Yes. All computation happens in your browser using the Web Crypto API and a local JavaScript MD5 implementation. No data is transmitted to any server. You can confirm this by opening your browser developer tools and checking the Network tab while hashing a file — you will see zero outgoing requests.
What is the difference between MD5, SHA-1, SHA-256, and SHA-512?
MD5 produces a 128-bit (32 hex character) hash and is considered cryptographically broken for security purposes. SHA-1 produces a 160-bit (40 hex character) hash and is also deprecated for security. SHA-256 (256-bit, 64 hex characters) and SHA-512 (512-bit, 128 hex characters) are part of the SHA-2 family and remain cryptographically secure for most use cases.
Can I use MD5 to verify a downloaded file?

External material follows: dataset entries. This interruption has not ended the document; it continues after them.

Computed values

According to rev-vdW-DF2, Ca2RuIrGaSi (Pmm2) has a formation enthalpy of -0.58 eV atom⁻¹.

According to r2SCAN, ZrVCu2Ge4 (P4mm) (on the lattice of NbVCu2Ge4) has an electronic DOS in a window of about ±0.2 eV centered on the Fermi energy of 0.230 states/eV per atom.

At the MS-PBEl level, Hf3Si2 (P4/mbm) (-1% biaxial strain in the (001) plane) shows a volume per atom of 17.6 Å³ per atom.

According to HSE06, SnSi2O6 (Ima2) has a formation enthalpy of -2.38 eV atom⁻¹.

According to r2SCAN, BaZnO2 (Cmcm) (+1% biaxial strain in the (010) plane) has an isotropic average of the lattice thermal conductivity tensor at 300 K of 4.561 W/(m·K) and an average κL at 300 K (isotopically pure) of 4.586 W/(m·K).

Yes. MD5 is still widely used for file integrity verification — detecting accidental corruption during download. It is not suitable for detecting deliberate tampering (an attacker can engineer MD5 collisions), but for confirming that a download completed without corruption it works fine.
How do I verify a SHA-256 checksum on Linux?
Run sha256sum filename in your terminal. The output is the SHA-256 hash followed by the filename. Compare it character by character against the checksum provided by the file source. You can paste the downloaded file onto this tool and compare the SHA-256 result visually.
Why does my SHA-256 hash differ from the one another tool produced?
The most common cause is character encoding. If your input text contains non-ASCII characters (accents, emoji, Unicode), different tools may encode them as UTF-8, UTF-16, or Latin-1 before hashing, producing different hashes. This tool encodes text as UTF-8, which is the standard for web applications.